Interesting item from Radio Bulgaria, which seems to have lost a thing here and there in translation:
In the summer the ancient shrine of Perperikon in Southeastern Bulgaria is the source of hot archeological news. During this year’s digs the team of Prof. Nickolay Ovcharov has come across the first epigraphic (written) evidence about Perperikon. Evidence was found on two monuments with Latin inscriptions as well as on a lead stamp. Archeologists have also dug out a Roman road in Perperikon’s southern section, Prof. Ovcharov told a press conference.
“In early August local people told us about a fragment they had seen on the road. We checked into the case and found out that that this is the road from Roman times that connected Perperikon with the branch of the main road East-West-Europe-Asia, the famous Via Egnatia. Five kilometers from Perperikon it branches to reach the stone city. This branch was made especially to serve the city. We found a 30 m fragment from the road into the woods. There we also found an ancient smithy. Coins that we unearthed have been dated to the end 4, early 5 c. AD, the heyday of Perperikon. During digs on the road we were happy to find the first fragment from an inscription, and soon we found two other such fragments. Obviously, they come from different eras. The letters used are either Latin or ancient Greek.”

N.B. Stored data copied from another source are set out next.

Relaxed structures: ZrTi3Si4

One point defect at a time was put into ZrTi3Si4: Zr-on-Ti antisite (site 2 of 3); Ti-on-Zr antisite. The perfect cell has 32 atoms. Its lattice was held, and the atoms relaxed.

ZrTi3Si4 (Pm), relaxed in PBE (VASP):
{"group": "Pm", "cell": {"a": 5.099, "b": 3.688, "c": 6.671, "beta": 90.62}, "sites": [["Si", "1a", 0.1427, 0, 0.5388], ["Si", "1a", 0.3505, 0, 0.0483], ["Si", "1b", 0.6442, 0.5, 0.969], ["Si", "1b", 0.8615, 0.5, 0.4443], ["Ti", "1a", 0.8732, 0, 0.1755], ["Ti", "1b", 0.1261, 0.5, 0.8248], ["Ti", "1b", 0.3719, 0.5, 0.3228], ["Zr", "1a", 0.6298, 0, 0.6766]]}

A neutral Zr-on-Ti antisite (site 2 of 3) in ZrTi3Si4 (Pm), 32-atom cell, relaxed in PBE (VASP):
32
Lattice="-5.0626 0 6.6428 5.1351 0 6.6982 -5.0989 7.3759 -0.0277" pbc="T T T"
Ti -4.447 5.534 1.153
Zr -1.882 3.687 2.154
Si 0.752 0 3.089
Si -4.352 3.701 3.052
Si -0.684 1.842 3.708
Si -5.783 5.534 3.68
Ti -3.172 1.843 4.492
Ti 1.923 1.847 4.533
Ti -3.176 5.529 4.506
Ti -0.614 0 5.499
Ti -5.725 3.673 5.463
Ti -0.626 3.703 5.491
Si -3.207 0 6.349
Si -3.292 3.672 6.326
Si 1.794 0 6.375
Si 1.807 3.704 6.353
Si -6.863 5.52 6.841
Si -1.764 1.856 6.869
Si 3.28 1.877 6.932
Si -1.819 5.499 6.904
Ti -4.411 1.841 7.823
Ti 0.679 1.863 7.839
Ti -4.42 5.513 7.811
Zr -1.833 0 8.813
Zr 3.267 0 8.849
Zr -1.846 3.689 8.824
Si 0.791 0 9.711
Si -4.316 3.675 9.723
Si -0.642 1.869 10.325
Si -5.74 5.507 10.297
Ti -3.135 5.533 11.163
Zr -0.569 0 12.179

A neutral Ti-on-Zr antisite in ZrTi3Si4 (Pm), 32-atom cell, relaxed in PBE (VASP):
32
Lattice="-5.0626 0 6.6428 5.1351 0 6.6982 -5.0989 7.3759 -0.0277" pbc="T T T"
Ti -4.445 5.529 1.152
Zr -1.884 3.68 2.152
Si 0.811 0 3.049
Si -4.365 3.674 3.059
Si -0.674 1.833 3.7
Si -5.773 5.543 3.672
Ti -3.184 1.826 4.505
Ti 1.923 1.843 4.521
Ti -3.176 5.533 4.493
Ti -0.61 0 5.501
Ti -5.723 3.692 5.465
Ti -0.624 3.684 5.493
Si -3.275 3.679 6.33
Si -3.27 0 6.362
Si 1.828 0 6.353
Si 1.824 3.697 6.358
Si -1.775 1.815 6.913
Si 3.323 1.847 6.894
Si -1.776 5.529 6.866
Si -6.874 5.56 6.886
Ti -4.408 1.847 7.822
Ti 0.682 1.839 7.838
Ti -4.417 5.537 7.811
Ti -1.828 0 8.812
Zr 3.263 0 8.844
Zr -1.847 3.696 8.822
Si 0.755 0 9.728
Si -4.329 3.702 9.729
Si -0.68 1.814 10.34
Si -5.779 5.561 10.312
Ti -3.147 5.55 11.176
Ti -0.575 0 12.166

For deciphering the texts Nickolay Ovcharov referred to Prof. Vasilka Gerasimova, researcher from the National Museum of History and professor at New Bulgarian University, Bulgaria’s best expert in Latin epigraphy. She has dated the epigraphic monuments. The oldest one among them originated in 4-5 c. and the most recent one – in 16-17 c.
Dr. Zdravko Dimitrov, specialist in Antiquity archeology, confirmed this evidence and said: “These are the first pieces of epigraphic evidence in Perperikon. The first one is from a gravestone with a name of Syrian origin written on it. The deciphering of the name suggests that the Perperikon population included immigrants from Syria and Asia Minor. They were rich people and focused mostly on trade and crafts. The second inscription has a very low relief and is difficult to read.”
The last inscription found away from the Roman road in Perperikon has puzzled the team of Prof. Ovcharov. “The letters could be interpreted as recent, written by shepherds in 1950s, for instance”, Prof. Ovcharov explains.
“Later however the inscription was dated to 16-17 c. and for sure one of the names on it is the Christian name Cosmas. It is not clear whether it is Bulgarian or Greek, because in both cases the spelling would be the same”, Prof. Ovcharov added. The most recent find in Perperikon is a lead stamp from 11 c. On one side it depicts Virgin Mary with the Holy Infant and on the other side the name Museli Bakuriani is written.
The Radio Bulgaria piece includes several photos, including one which presumably are the inscriptions:
I’ve fiddled with the image in Photoshop but can’t really get a handle on the inscriptions; I think the top one is the one which mentions the ‘Christian’ name Kosmas, but that’s not at all certain. Whatever the case, are there really no Greek or Latin inscriptions from Peperikon (e.g. in IGBulg?)??